As an alternative, sites like Instagram and Facebook allow business accounts to sell products straight from their social accounts. This eliminates the attrition that often occurs in the hand off from your social profile to your primary ecommerce site. For example, activating the Instagram Shopping feature on your business's profile there creates an instant showcase for products that your followers can purchase on the spot—which makes the transaction easier, and thus, more attractive to your prospects.
Step 6: Prepare to measure engagement
At this stage of the process, everything should be in place to allow your business to implement the social selling strategy created over the previous five steps. The only thing left to do is to set up a process to measure and track engagement with the content you're posting on your social channels. This is the best way—aside from tracking the resulting sales—to see how well your social selling strategy performs.
This is a critical step because better engagement will increase your social reach and therefore increase your opportunities to sell. To capture the best possible picture of engagement, it's a good idea to create a custom engagement score that weighs performance based on the goals you deem most important to your strategy.
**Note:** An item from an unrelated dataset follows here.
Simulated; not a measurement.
{"formula": "C4H9Br2NO2Pb2", "space_group": "P-1", "property": "refractive index and optical absorption", "method": {"name": "r²SCAN+rVV10 by independent particles, moved to HSE06's gap, without excitons, local fields, phonons or spin–orbit coupling", "program": "dft", "known_error": "In our tests on 54 crystals with direct gaps over 1.2 eV, it missed the refractive index measured below the gap by 3% on average, while Abbe numbers were about a quarter too high, and absorption near the edge was often only half the measured."}, "notes": ["Local fields, which are strong in a molecule or a molecular ion, would lower the index most along its bonds, and can halve the birefringence, though they hardly changed a carbonate's. If p, d or f levels of Pb form a band edge, spin–orbit coupling mixes them, which can brighten a weak or forbidden transition, though not one that parity forbids, and can shrink the spread between polarisations.", "The onsets share the error of HSE06's gap. In our tests on ten halides of Tl or Pb, HSE06 without spin–orbit coupling missed the measured gap by 0.3 eV on average, either way.", "In our tests on five halides of Tl or Pb, HSE06's gap with the coupling was 0.4 to 1.0 eV narrower than the measured one.", "Coordinates of k are in the reciprocal axes of the conventional cell.", "The remaining notes are on the crystal's structure and ground state.", "The gap in r²SCAN+rVV10 is typically 20 to 30% too narrow, by our tests.", "With spin–orbit coupling a gap in r²SCAN+rVV10 is usually too narrow, so it needn't be nearer the real one than the gap without."], "caution": "Some of these results are doubtful; see the notes after them.", "values": {"refractive_index_at_long_wavelengths": 1.93, "electronic_permittivity": 3.72, "refractive_index_at_589_nm": 1.99, "refractive_index_at_589_nm_by_polarisation": {"nearly perpendicular to the bc plane": 1.94, "at 13° from b": 1.99, "at 15° from c": 2.04}, "birefringence_at_long_wavelengths": 0.085, "birefringence_at_589_nm": 0.102, "abbe_number": 21, "onset_of_direct_absorption_at_1_per_μm_eV": 4.24, "onset_above_band_gap_eV": 0.23, "onset_of_direct_absorption_at_10_per_μm_eV": 4.37, "direct_absorption_at_589_nm_per_μm": 0, "efficiency_of_an_ideal_solar_cell_0.5_μm_thick_by_direct_absorption_percent": 0.0}, "structure": {"cell": {"a": 9.224, "b": 9.307, "c": 12.993, "alpha": 87.01, "beta": 69.67, "gamma": 81.32}, "sites": [["N", "2i", 0.2133, 0.1693, 0.3948], ["N", "2i", 0.2674, 0.7185, 0.0444], ["H", "2i", 0.0074, 0.6108, 0.0222], ["H", "2i", 0.0365, 0.1092, 0.3496], ["H", "2i", 0.0498, 0.6627, 0.7186], ["H", "2i", 0.0579, 0.444, 0.8393], ["H", "2i", 0.1095, 0.4169, 0.2863], ["H", "2i", 0.0954, 0.7423, 0.8991], ["H", "2i", 0.1706, 0.6133, 0.1905], ["H", "2i", 0.1948, 0.1617, 0.2374], ["H", "2i", 0.2161, 0.0659, 0.4242], ["H", "2i", 0.2302, 0.4974, 0.074], ["H", "2i", 0.2534, 0.7923, 0.7878], ["H", "2i", 0.3407, 0.5939, 0.8979], ["H", "2i", 0.3444, 0.3988, 0.2567], ["H", "2i", 0.3632, 0.7167, 0.0668], ["H", "2i", 0.4317, 0.1407, 0.266], ["H", "2i", 0.4287, 0.7523, 0.8919], ["H", "2i", 0.4368, 0.1566, 0.4004], ["H", "2i", 0.5043, 0.3773, 0.303], ["Pb", "2i", 0.0939, 0.3299, 0.5565], ["Pb", "2i", 0.1001, 0.9551, 0.1089], ["Pb", "2i", 0.3153, 0.1249, 0.8059], ["Pb", "2i", 0.3203, 0.6517, 0.4885], ["C", "2i", 0.0091, 0.633, 0.1038], ["C", "2i", 0.0302, 0.3385, 0.3274], ["C", "2i", 0.12, 0.1869, 0.3226], ["C", "2i", 0.1746, 0.6065, 0.1058], ["C", "2i", 0.2015, 0.7939, 0.8778], ["C", "2i", 0.3184, 0.7078, 0.9242], ["C", "2i", 0.3747, 0.1988, 0.3446], ["C", "2i", 0.3821, 0.3604, 0.3262], ["O", "2i", 0.0543, 0.616, 0.5628], ["O", "2i", 0.0589, 0.2224, 0.8649], ["O", "2i", 0.1607, 0.9399, 0.9164], ["O", "2i", 0.2885, 0.4386, 0.4221], ["Br", "2i", 0.2369, 0.992, 0.6213], ["Br", "2i", 0.2615, 0.8121, 0.3085], ["Br", "2i", 0.3398, 0.2155, 0.009], ["Br", "2i", 0.3368, 0.4176, 0.6786]], "relaxed_in": "r²SCAN+rVV10", "starting_structure": "a measured one from the Crystallography Open Database"}, "ground_state": {"method": "r²SCAN+rVV10", "program": "dft", "energy_above_hull_meV_per_atom": 130, "magnetic_order": "none"}, "notes_on_the_results": {"notes": ["Every transition is moved up by 0.58 eV, which makes the least direct gap 4.12 eV, as in HSE06. The band gap in HSE06 is 4.02 eV, and without phonons nothing is absorbed between the two.", "The transition across r²SCAN+rVV10's least direct gap, at a point near k = (0.42, 0.13, −0.24), is weak: its Kane energy 2|p|²/m is 0.12 eV, as a mean over polarisations. The first transition at that point whose mean Kane energy is 1 eV or more lies 0.75 eV higher.", "Some polarisation reaches 1 per μm at 4.17 eV, and at 4.37 eV all of them do, a spread of 0.21 eV. The first polarisation lies at 28° from b and the last at 41° from a, 81° apart.", "Up to 11 eV, the mean ε₂, smoothed by 0.1 eV, has a peak of 5.1 at 6.2 eV.", "Spin–orbit coupling, which is left out, narrows the least direct gap by 0.44 eV, and may move the onsets by as much.", "The remaining notes are on the crystal's structure and ground state.", "The ground state's band edges weren't searched for again with spin–orbit coupling, so its gap with that may be too wide."]}, "run_times": {"this_property": ["HSE06 single point with band energies (80 atoms, 6 k-points, bands at 7 k-points): 49 s on 32 vCPUs (AMD EPYC).", "r²SCAN+rVV10 single point with independent-particle optics (80 atoms, 18 k-points, 394 bands, k·p interpolation between the k-points): 1.7 min on 16 vCPUs (AMD EPYC).", "r²SCAN+rVV10 single point with independent-particle optics (80 atoms, 18 k-points, 1 k-point for the optics, 132 empty bands): 64 s on 16 vCPUs (AMD EPYC).", "Together these used 70 vCPU-minutes."]}}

For example, having your content shared far and wide might be weighted heavily in the early days of social selling, but eventually would be less crucial as your influence spreads. At that point, a metric like conversions might become the highest weighted outcome a piece of content can achieve. The point is, having a sliding scale point system lets you create a single engagement metric that you can adjust to match your social selling goals over time.
Conclusion
And that's all there is to it. After going through this six-step process, a business should have built a solid social selling strategy that it can put into effect immediately. It provides all of the targeting, content creation, and measurement processes needed to create a self-sustaining cycle of social sales that should become a valuable addition to the business's marketing and sales arsenal. With hard work, time, and a little bit of good luck, that ought to be enough to create a sales engine to feed its bottom line for as long as customers keep flocking to social media platforms.